One factor that occurs to me — is this influenced by how we imagine the role of the author in fiction, versus in poems or paintings? A poem is not necessarily written from the perspective of the poet, even when there’s an “I” at the center of the verse. Culturally, however, the belief that a poet is the narrator of their own poems is so strong that in every poetry workshop I’ve been in (I’ve never been in one on the graduate level), the teacher has to remind people at least a couple of times that the assumption they’re making about the narrator’s identity isn’t necessarily true.
Paintings, also, are generally seen as being rendered by oneself. This doesn’t have to be true either–the artist’s eye doesn’t have to be the one that observes, and the painting doesn’t have to render what the artist would see. Our narratives about painting speak even more strongly against the idea that they are filtered through a perspective other than the painter’s, and it’s not hard to see why — we think about painters bringing models into their studios, or taking their canvases out into the open air to paint the mountains. Even less realistic work tends to be narratively fitted into the idea of painter-as-observer–for instance, the way we talk about the artistic work of people with mental illnesses (for instance, Van Gogh), suggests that the ways in which the artist’s vision differs from the objective eye is integral to their “madness”–that they literally see the world as they paint it.

I think we culturally acknowledge that life rarely has an actual plot or shape to it. Poems and paintings are more easily classified as themselves slices of life, so when they omit plots, that is consistent with our expectations from them. There’s more room in memoir than fiction for this sort of thing also (although it can be contentious), wherein the writer is expected to be relating something of themselves.

Fiction is seen as more of a pretense, I think.
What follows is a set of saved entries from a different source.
First-principles data

1. cobalt blue (CoAl₂O₄), Co_{Al}⁰ defect, 28-atom simulation cell: DFT-PBEsol total magnetic moment per cell 0.001 μ_B, maximum local spin moment 2.494 μ_B
2. cubic WO₃, V_{W}⁰ defect, 32-atom simulation cell: DFT-PBEsol total magnetic moment per cell 6.001 μ_B, maximum local spin moment 0.706 μ_B
3. YAl₃O₆ (R3), Ge_{Al} defect (site 1 of 3), 16.7% Ge substitution: DFT (LDA) total magnetic moment per cell 0.902 μ_B, maximum local spin moment 0.152 μ_B
4. NaLiC2 (C2), neutral H interstitial, 24-atom cell: RPBE total magnetic moment per cell 1 μ_B, maximum local spin moment 0.703 μ_B
5. Mg₃SSe₂ (P3̄m1), Al_{Mg} defect (next to 6 Se), 16.7% Al substitution: r2SCAN+D4 (remark: doubtful) total magnetic moment per cell 0.344 μ_B, maximum local spin moment 0.088 μ_B
6. CoNi₂TeO₆ (R3), Te_{Ni}⁰ defect (site 1 of 2), 40-atom simulation cell: DFT-PBE (remark: doubtful: the moment doesn't fit the electron count, so bands are partly filled on this k-mesh) total magnetic moment per cell 12.46 μ_B, maximum local spin moment 2.414 μ_B
7. delafossite CuRhO₂, Ni_{Cu} defect, 1/7 substitution: DFT-PBEsol total magnetic moment per cell 0.934 μ_B, maximum local spin moment 0.454 μ_B
8. glaserite-type K₃NaCr₂O₈, Br_{O} defect (2-fold site), 12.5% Br substitution: DFT-PBEsol total magnetic moment per cell 1 μ_B, maximum local spin moment 0.827 μ_B
9. In₃BAs₄ (Pm), Fe_{In} defect (site 2 of 3), 16.7% Fe substitution: DFT (LDA) (remark: doubtful: the moment doesn't fit the electron count, so bands are partly filled on this k-mesh) total magnetic moment per cell 3.569 μ_B, maximum local spin moment 2.800 μ_B
10. BN (Fmm2), neutral H interstitial, 24-atom cell: DFT (LDA) (remark: doubtful: the moment doesn't fit the electron count, so bands are partly filled on this k-mesh) total magnetic moment per cell 0.565 μ_B, maximum local spin moment 0.018 μ_B
11. InGaO₃ (R3̄), V_{In}⁰ defect, 40-atom simulation cell: DFT-PBE total magnetic moment per cell 3 μ_B, maximum local spin moment 0.451 μ_B
12. In2Ga2GeO8 (P1), Hg substituting for Ga (6-fold site), 1 in 4: DFT-PBE total magnetic moment per cell 1 μ_B, maximum local spin moment 0.207 μ_B
13. Ba₃ZrHf₂O₉ (P4/mmm), Bi_{Hf} defect, 1/4 substitution: DFT-PBEsol (remark: doubtful) total magnetic moment per cell 0.250 μ_B, maximum local spin moment 0.033 μ_B
14. glaserite-type K₃NaSe₂O₈, vanadium on the Se site, 1/6 substitution: DFT-PBEsol total magnetic moment per cell 1 μ_B, maximum local spin moment 0.333 μ_B
15. MgCdSe₂ (P6₃mc), Br_{Se} defect (next to 1 Cd and 3 Mg), 25% Br substitution: DFT-PBEsol (remark: doubtful) total magnetic moment per cell 0.144 μ_B, maximum local spin moment 0.012 μ_B
16. SrTiO₃ (P4/mmm), N_{O} defect (site 2 of 2), (001)-oriented, in-plane biaxial strain of +1.5%, 1 of 18 sites doped: DFT-PBEsol total magnetic moment per cell 1 μ_B, maximum local spin moment 0.458 μ_B
17. normal spinel Mg₂TiO₄, V_{Ti}⁰ defect, 28-atom simulation cell: DFT (LDA) total magnetic moment per cell 4 μ_B, maximum local spin moment 0.818 μ_B
18. ZrHf₃O₈ (P2/m), F_{O} defect (site 3 of 4), 1/16 substitution: DFT-r2SCAN total magnetic moment per cell 1 μ_B, maximum local spin moment 0.190 μ_B
19. NaLiNb₂O₆ (R3), N_{O} defect (site 1 of 2), 1/24 substitution: DFT-r2SCAN total magnetic moment per cell 1 μ_B, maximum local spin moment 0.610 μ_B
20. Ga₃P₂As (P3m1), V_{Ga}⁰ defect (next to 4 P), 24-atom simulation cell: DFT-PBEsol total magnetic moment per cell 1.08 μ_B, maximum local spin moment 0.122 μ_B
21. Ga₄AlP₅ (Imm2), V_{Ga}⁰ defect (site 2 of 2), 30-atom simulation cell: DFT-PBE (remark: doubtful) total magnetic moment per cell 0.272 μ_B, maximum local spin moment 0.083 μ_B
22. SnSiO₄ (P2), N_{O} defect (site 2 of 6), 8.33% N substitution: revPBE total magnetic moment per cell 1 μ_B, maximum local spin moment 0.530 μ_B
23. BP (P63/mmc), Si substituting for P, 1 in 18: DFT-PBEsol (remark: doubtful) total magnetic moment per cell 0.485 μ_B, maximum local spin moment 0.049 μ_B
24. β-GaSe, C_{Ga} defect, 1/16 substitution: optB88-vdW (remark: doubtful: the moment doesn't fit the electron count, so bands are partly filled on this k-mesh) total magnetic moment per cell 0.556 μ_B, maximum local spin moment 0.137 μ_B
25. wurtzite AlAs, Asᵢ⁰ defect, 48-atom simulation cell: DFT-PBE total magnetic moment per cell 1 μ_B, maximum local spin moment 0.113 μ_B
26. In₂Ga₂S₃Se (P3m1), V_{In}⁰ defect (next to 1 Ga and 3 Se), 32-atom simulation cell: DFT (LDA) (remark: doubtful: the moment doesn't fit the electron count, so bands are partly filled on this k-mesh) total magnetic moment per cell 0.593 μ_B, maximum local spin moment 0.088 μ_B
27. Sn₃Si₃Ge₁₀ (Imm2), Mn_{Sn} defect (next to 2 Ge and 2 Si), 1/6 substitution: r2SCAN+rVV10 (remark: doubtful: the moment doesn't fit the electron count, so bands are partly filled on this k-mesh) total magnetic moment per cell 3.596 μ_B, maximum local spin moment 3.707 μ_B
28. InGa2P3 (P3m1), neutral P vacancy (next to 4 Ga), 24-atom cell: DFT-r2SCAN (remark: doubtful: the moment doesn't fit the electron count, so bands are partly filled on this k-mesh) total magnetic moment per cell 0.776 μ_B, maximum local spin moment 0.071 μ_B
29. SrSe (Fm3̄m), V_{Sr}⁰ defect, 32-atom simulation cell: DFT-r2SCAN (remark: doubtful: the moment doesn't fit the electron count, so bands are partly filled on this k-mesh) total magnetic moment per cell 1.778 μ_B, maximum local spin moment 0.128 μ_B
30. RbLiSe (P4/nmm), Pt_{Li} defect, 1/8 substitution: r2SCAN+rVV10 total magnetic moment per cell 1 μ_B, maximum local spin moment 0.559 μ_B
31. LiCuBr2 (Pmn21), Cd substituting for Cu, 25% Cd: DFT-r2SCAN (remark: doubtful) total magnetic moment per cell 0.963 μ_B
32. Ba₃AlAs₃ (Cmce), V_{As}⁰ defect (next to 2 Al), 28-atom simulation cell: HSE03 (remark: doubtful) total magnetic moment per cell 0.445 μ_B, maximum local spin moment 0.015 μ_B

And while there’s a general acknowledgement that life itself fails to be narratively tidy or have plots, most people seem to expect that if you’re going to go to all the work of building a pretense, you should make it more aesthetically tidy than life.

Without taking anything away from plot- and idea-driven fiction (my personal bread and butter), I think that closing off the possibility of slice-of-life stories makes our body of literature weaker. I want authors to have access to a full range of tools so I can read what they build.
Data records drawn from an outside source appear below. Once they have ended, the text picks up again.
First-principles data

## AlB4N3P2 (space group Imm2, no. 44)
HSE06 hybrid DFT results
calculated widest DOS gap near the Fermi level EF: 1.761 eV
calculated energy separation between the highest filled and lowest empty states: 1.761 eV

## Cd2MgO6Sn3 (space group P1, no. 1), substitutional nitrogen impurity at the oxygen site (NO) (next to 2 Cd and 2 Sn), site fraction 1/12
TPSSh results
remark: doubtful: the moment doesn't fit the electron count, so bands are partly filled on this k-mesh
calculated widest DOS gap near the Fermi level EF: 1.432 eV
calculated energy separation between the highest filled and lowest empty states: 0.000 eV
total spin moment ms of the cell: 0.750 Bohr magnetons
maximum atom-resolved spin moment: 0.247 Bohr magnetons

## ZnGeSn2O6 (space group R3)
HSE06 hybrid DFT results
calculated widest DOS gap near the Fermi level EF: 2.082 eV
calculated energy separation between the highest filled and lowest empty states: 2.082 eV

## AgF6Ru (space group P-31c, no. 163), substitutional cobalt impurity at the ruthenium site (CoRu), site fraction 1/6
HSE06 hybrid DFT results
calculated widest DOS gap near the Fermi level EF: 1.131 eV
calculated energy separation between the highest filled and lowest empty states: 0.210 eV
total spin moment ms of the cell: 17 Bohr magnetons
maximum atom-resolved spin moment: 1.911 Bohr magnetons

## BeSe2Zn (space group Cm, no. 8), neutral selenium self-interstitial (Se_i), calculated in a cell of 32 atoms
HSE06 hybrid DFT results
calculated widest DOS gap near the Fermi level EF: 3.017 eV
calculated energy separation between the highest filled and lowest empty states: 3.017 eV

## ordered Hf0.5Zr0.5SnS4 (space group C2/m, no. 12)
r2SCAN+D3(BJ) results
calculated widest DOS gap near the Fermi level EF: 0.695 eV
calculated energy separation between the highest filled and lowest empty states: 0.695 eV

## Mg2Pb3S4Se (space group C2/m)
LC-ωPBE+SOC results
calculated widest DOS gap near the Fermi level EF: 4.073 eV
calculated energy separation between the highest filled and lowest empty states: 4.073 eV

## ordered In0.375Ga0.625Te0.125Se0.875 (space group P3m1, no. 156)
HSE06+D3(BJ) results
remark: doubtful
calculated widest DOS gap near the Fermi level EF: 0.474 eV

## O8W2Zr (space group Pmn21, no. 31)
optB88-vdW results
calculated widest DOS gap near the Fermi level EF: 3.447 eV
calculated energy separation between the highest filled and lowest empty states: 3.447 eV
measured: O8W2Zr (P213): band gap 4.0 eV

## BiMg2O6Rh (space group R3, no. 146)
B1WC results
calculated widest DOS gap near the Fermi level EF: 1.153 eV
calculated energy separation between the highest filled and lowest empty states: 0.938 eV

## In4Al3P5Sb2 (space group Cm)
HSE06 hybrid DFT results
calculated widest DOS gap near the Fermi level EF: 1.200 eV
calculated energy separation between the highest filled and lowest empty states: 1.200 eV

## 3R beta-CCuNS, substitutional tin impurity at the copper site (SnCu), site fraction 1/8
HSE06 hybrid DFT results
calculated widest DOS gap near the Fermi level EF: 2.102 eV
calculated energy separation between the highest filled and lowest empty states: 0.000 eV
total spin moment ms of the cell: 1 Bohr magnetons
measured: undoped CCuNS (beta, hexagonal (rhombohedral), R3m): band gap 3.6 eV (powder, UV-visible absorption)

## CsKSnZn (space group P21/m, no. 11)
r2SCAN+D3(BJ) results
calculated widest DOS gap near the Fermi level EF: 0.209 eV
calculated energy separation between the highest filled and lowest empty states: 0.209 eV

## ordered PbS0.375Se0.125Te0.5 (space group R-3m, no. 166), substitutional cadmium impurity at the lead site (CdPb) (next to 2 S, 1 Se and 3 Te), site fraction 1/16
HLE17 results
calculated widest DOS gap near the Fermi level EF: 1.325 eV
calculated energy separation between the highest filled and lowest empty states: 1.325 eV

## pyrite-type MgO2, substitutional antimony impurity at the magnesium site (SbMg), site fraction 1/16
DFT-LDA results
calculated widest DOS gap near the Fermi level EF: 1.371 eV
calculated energy separation between the highest filled and lowest empty states: 0.000 eV
measured: MgO2 (Pa-3): optical gap 4.41 eV (nanostructure, UV-Vis absorption)

## AgGaSeTe (space group I212121), Cu substituting for Ag, 25% Cu
TASK results
calculated widest DOS gap near the Fermi level EF: 1.149 eV
calculated energy separation between the highest filled and lowest empty states: 1.149 eV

This entry posted in Essays, Writing Advice. Bookmark the permalink. 

5 Responses to In Defense of “Slice of Life” Stories

  1. 1
    Tatterdemalion1983 says:

    I’m struggling to translate this into concrete terms – could you give me any examples, please?

    Are there any well-known or popular poems that a) fail the older, tighter version of your “must have a strong idea behind it” but pass the newer, looser version of it, or b) fail both versions?

  2. Mandolin,

    Have you read Virginia Woolf’s The Waves? I haven’t read it in years, though I did read it through two or three times when I was younger. I think it fits the kind of thing you are arguing for here and, Tatterdemalion, it might be the kind of concrete example you’re looking for, though it’s prose and not poetry.

  3. 3
    Sebastian H says:

    A similar thing happens with songs. Lots of songs have a clear meaning. It may not be deep, but it is clear. Things like “let’s have fun” or “I’m pissed at my ex”. Other songs are more like dream logic—they evoke a mood more than a description.

  4. Pingback: Link Post for July | Thing of Things

  5. 4
    PeridotFan21 says:

    A lot of people who are fans of Steven Universe are critical of the show having “townie” or “slice of life” episodes. The reasons why are varied, but at least part of it is people feeling “why are we focused on the way these humans feel when there is this huge science fiction world we want to know more about just outside the camera lens?”

    But, like, I think that’s the point. The show is not your usual let’s-save-the-world fantasy romp, because becoming attached to these ordinary people shows the aliens who are the main characters – and by extension the audience – *why the world is worth saving*. The Crystal Gems do not fight just for principle or morality. They fight for the very real people they want to protect.